I always try to look out for lesser known, interesting, or quirky attractions in any area I visit. It's different, and it avoids the crowds.
Ready, Get Set . . . Slow!
Every year, for the last 25 years, the summer excitement in the east of England comes to a peak when the International Snail Racing Championships are held.
Snails, up to 200 of them, come from far and wide to the small village of Congham (pop. 227) to take part in this internationally renowned competition:
- In 2012, the championship was postponed until 18 August 2012 because of a waterlogged field. And the winner was Racer!
- In 2013, the date was 20 July and the winner this time was... Racer II (son of Racer?).
- In 2014, the hot weekend meant that no records were broken on 19 July, but the winner was declared as Wells. If you don't believe me, and I suspect there are some doubters out there, you can see all the pictures on the official site.

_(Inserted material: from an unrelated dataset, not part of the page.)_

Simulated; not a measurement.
{"formula": "Hg2SnSe4", "space_group": "I-4", "property": "phonon spectrum", "method": {"name": "harmonic phonons by finite displacements in r²SCAN+rVV10", "program": "The DFT code for the forces and phonopy 4.13 for the interpolation, with our own scripts for the force constants and sums", "known_error": "In our tests of r²SCAN on insulators without moments, the highest optical frequency at Γ, without any longitudinal shift, was typically 1.3% from the measured one (91 crystals) and the entropy at 298 K 1.2% (62), with nine in ten within about 6 and 4%, but one soft polar mode was 30% too low."}, "notes": ["The force constants are from frozen waves at 4 distinct wavevectors, on a superlattice that is at least 11 Å across.", "The LO–TO splitting is from Born charges and ε∞ found by perturbation theory with r²SCAN.", "The optical frequencies at Γ are without the shift of the longitudinal modes.", "The sums over the modes are given whether or not the crystal survives to each temperature, and leave out anharmonicity and thermal expansion.", "An instability between the calculated wavevectors could be missed, as could a weak one to a uniform strain.", "The Debye temperature is that of a Debye spectrum with the same mean frequency, and can lie far from the usual one, which rests on the sound waves.", "The dispersion's lines are in the reciprocal axes of the conventional cell, and run from Γ up to the wave that doubles the primitive cell. A point with * is interpolated, which is least sure for the lowest branches, and can make a real mode imaginary. At ζ = 0 the longitudinal modes have their shift for that direction.", "Wavevectors q are in the reciprocal axes of the conventional cell.", "The values leave out spin–orbit coupling.", "The remaining notes are on the crystal's structure and ground state.", "Without spin–orbit coupling, a narrow gap in r²SCAN+rVV10 of a compound of Sb, Te, Hg or Tl can be too wide as well as too narrow.", "With spin–orbit coupling a gap in r²SCAN+rVV10 is usually too narrow, so it needn't be nearer the real one than the gap without."], "structure": {"cell": {"a": 5.821, "c": 11.62}, "sites": [["Hg", "2a", 0, 0, 0], ["Hg", "2c", 0, 0.5, 0.25], ["Sn", "2b", 0, 0, 0.5], ["Se", "8g", 0.2069, 0.2734, 0.637]], "relaxed_in": "r²SCAN+rVV10", "starting_structure": "a measured one from the Crystallography Open Database"}, "values": {"has_imaginary_modes": false, "highest_frequency_cm-1": 248, "optical_frequencies_at_gamma_cm-1": [34, 34, 44, 50, 70, 70, 129, 129, 131, 151, 155, 155, 156, 163, 190, 219, 219, 237], "highest_longitudinal_frequency_at_gamma_cm-1": 246, "frequencies_at_zone_boundary_cm-1": {"q = (1/2, 1/2, 0)": [23, 27, 29, 31, 35, 39, 62, 71, 83, 130, 134, 136, 137, 151, 155, 160, 161, 195, 215, 226, 242], "q = (1/2, 0, 1/2)": [25, 32, 33, 42, 47, 50, 63, 72, 76, 128, 133, 136, 140, 148, 160, 164, 166, 186, 226, 230, 234], "q = (0, 0, 1)": [27, 27, 33, 33, 37, 45, 65, 72, 72, 133, 134, 134, 149, 150, 150, 158, 163, 189, 220, 220, 248]}, "dispersion_cm-1": {"(ζ, 0, 0)": {"ζ = 0": [0, 0, 0, 34, 35, 44, 50, 70, 72, 129, 131, 143, 151, 155, 156, 161, 163, 190, 219, 231, 237], "ζ = 1/4*": [19, 24, 33, 37, 39, 43, 54, 70, 72, 127, 131, 141, 145, 152, 158, 163, 166, 188, 222, 232, 235], "ζ = 1/2*": [24, 30, 34, 41, 47, 52, 62, 73, 75, 130, 132, 135, 140, 149, 160, 164, 167, 186, 227, 230, 233], "ζ = 3/4*": [28, 30, 36, 38, 40, 48, 61, 74, 76, 133, 134, 136, 142, 146, 158, 161, 164, 187, 222, 226, 242], "ζ = 1": [27, 27, 33, 33, 37, 45, 65, 72, 72, 133, 134, 134, 149, 150, 150, 158, 163, 189, 220, 220, 248]}, "(ζ, ζ, 0)": {"ζ = 0": [0, 0, 0, 34, 35, 44, 50, 70, 72, 129, 131, 143, 151, 155, 156, 161, 163, 190, 219, 231, 237], "ζ = 1/8*": [14, 18, 27, 35, 36, 43, 52, 70, 73, 128, 131, 142, 147, 150, 160, 162, 165, 189, 219, 233, 236], "ζ = 1/4*": [23, 28, 33, 34, 42, 45, 58, 69, 75, 127, 130, 140, 145, 145, 161, 163, 166, 190, 219, 231, 237], "ζ = 3/8*": [25, 28, 32, 35, 37, 41, 62, 71, 80, 128, 132, 136, 140, 147, 160, 160, 163, 192, 217, 228, 241], "ζ = 1/2": [23, 27, 29, 31, 35, 39, 62, 71, 83, 130, 134, 136, 137, 151, 155, 160, 161, 195, 215, 226, 242]}, "(0, 0, ζ)": {"ζ = 0": [0, 0, 0, 34, 34, 45, 62, 70, 70, 129, 129, 131, 154, 155, 155, 163, 169, 190, 219, 219, 246], "ζ = 1/4*": [11, 11, 19, 34, 34, 44, 61, 70, 70, 129, 129, 131, 153, 155, 155, 162, 167, 190, 219, 219, 246], "ζ = 1/2*": [20, 20, 33, 33, 33, 44, 61, 71, 71, 131, 131, 132, 152, 153, 153, 161, 165, 190, 220, 220, 247], "ζ = 3/4*": [26, 26, 33, 33, 37, 45, 63, 71, 71, 133, 133, 133, 150, 151, 151, 159, 164, 190, 220, 220, 248], "ζ = 1": [27, 27, 33, 33, 37, 45, 65, 72, 72, 133, 134, 134, 149, 150, 150, 158, 163, 189, 220, 220, 248]}}, "density_of_states": {"bin_width_cm-1": 20, "percent_of_modes": [1, 20, 9, 11, 2, 0, 16, 12, 10, 5, 1, 11, 2]}, "mean_frequency_cm-1": 118, "mean_frequency_by_element_cm-1": {"Hg": 59, "Sn": 141, "Se": 141}, "debye_temperature_of_the_mean_frequency_K": 225, "widest_gap_cm-1": 39, "branch_groups": [{"branches": 9, "range_cm-1": [0, 88], "kinetic_energy_percent": {"Hg": 54, "Se": 29, "Sn": 17}}, {"branches": 8, "range_cm-1": [127, 169], "kinetic_energy_percent": {"Se": 84, "Hg": 14}}, {"branches": 1, "range_cm-1": [186, 195], "kinetic_energy_percent": {"Se": 98}}, {"branches": 3, "range_cm-1": [215, 248], "kinetic_energy_percent": {"Se": 55, "Sn": 45}}], "zero_point_energy_meV_per_atom": 21.9, "vibrational_free_energy_meV_per_atom": {"50 K": 20, "100 K": 12, "200 K": -19, "298 K": -60, "600 K": -232, "1000 K": -519}, "vibrational_entropy_J_per_K_mol_atoms": {"50 K": 10.1, "100 K": 21.0, "200 K": 35.9, "298 K": 45.3, "600 K": 62.4, "1000 K": 75.1}, "isochoric_heat_capacity_J_per_K_mol_atoms": {"50 K": 12.1, "100 K": 19.1, "200 K": 23.1, "298 K": 24.1, "600 K": 24.7, "1000 K": 24.9}, "isochoric_specific_heat_at_298_K_J_per_g_K": 0.202, "mean_on_site_force_constant_N_per_m": {"Hg": 65, "Sn": 187, "Se": 107}, "rms_displacement_along_one_axis_at_298_K_Å": {"Hg": 0.163, "Sn": 0.115, "Se": 0.125}, "rms_displacement_along_one_axis_at_0_K_Å": {"Hg": 0.046, "Sn": 0.04, "Se": 0.046}, "rms_displacement_by_axis_at_298_K_Å": {"Hg": {"c": 0.174, "perpendicular to c": 0.158}, "Sn": {"c": 0.117, "perpendicular to c": 0.113}, "Se": {"c": 0.125, "perpendicular to c": 0.125}}}, "ground_state": {"method": "r²SCAN+rVV10", "program": "dft", "energy_above_hull_meV_per_atom": 12, "magnetic_order": "none"}, "notes_on_the_results": {"notes": ["The zone's boundary is listed only where a wave doubles the cell. The softest mode there has 71% of its kinetic energy on Hg and 25% on Se. Hg moves furthest."]}, "run_times": {"this_property": ["r²SCAN+rVV10 single point (7 atoms, 256 k-points): 28 s on 4 vCPUs (AMD EPYC).", "r²SCAN+rVV10 single point, 50 runs: from 14 s (7 atoms, 256 k-points) to 48 s (14 atoms, 128 k-points) on 16 vCPUs (AMD EPYC), summing to 21 min.", "r²SCAN DFPT permittivity and Born charges with their ground state (7 atoms, 200 k-points, further k-points of its own for the field's response): 90 s on 16 vCPUs (AMD EPYC).", "phonopy, phonon spectrum and thermal properties from given force constants (7 atoms): 3 s on 4 vCPUs (AMD EPYC).", "phonopy, phonon density of states from given force constants (7 atoms): 3 s on 4 vCPUs (AMD EPYC).", "phonopy, phonon dispersion from given force constants (7 atoms): 2 s on 4 vCPUs (AMD EPYC).", "Together these used 6.0 vCPU-hours."]}}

- In 2015 the winner was George.
- In 2016, George's win was followed by Herbie 2.
- In 2017, Larry's win followed.
- The next race will be 21 July 2018.
Why not start training now?
The Snail Racing Rules
The rules are simple:
- The snails must be land snails (aquatic snails might find the going tough).
- Giant snails are not allowed.
- They must start behind the inner circle.
- The winner is the first to reach the outer circle.
- The distance from the inner to the outer circle is 13 inches (33 centimetres).
- The snails may have names.
- Fancy dress is allowed.
- Any trainers are allowed to cheer on their snails.
In fact, the rules actually state: "Giant foreign snails" are not allowed (my italics). I have never seen a giant snail in England, so I'm not sure whether a British giant snail would be permissible. Are small foreign snails are allowed to enter? Are they allowed into the country at all? Do they have to go through quarantine regulations? Would they even survive quarantine?
The person who starts the races is called the Snail Trainer. He too can wear fancy dress. The owners can also wear fancy dress. Indeed, anyone and everyone can have any costume that happens to appeal to them. Make it a merry occasion!
I'd guess that having a woolly suit might not be too much of an advantage to a snail but, who knows...?
Read More from WanderWisdom
Congham, like much of Norfolk, is a damp place. While this is ideally suited to the snails, sometimes it's just too much. In 2007 the whole competition was rained off.
In hot weather the course has to be kept watered to ensure ideal conditions for racing. Watering the course wasn't needed in the extra wet summer of 2012.
The Rivals in France
Another small village, this one in the south of France, holds snail racing championships in August. They call it the "Championnat du Monde de Vitesse d'Escargot". The winner is set free, but the losers.... Well, who knows in France?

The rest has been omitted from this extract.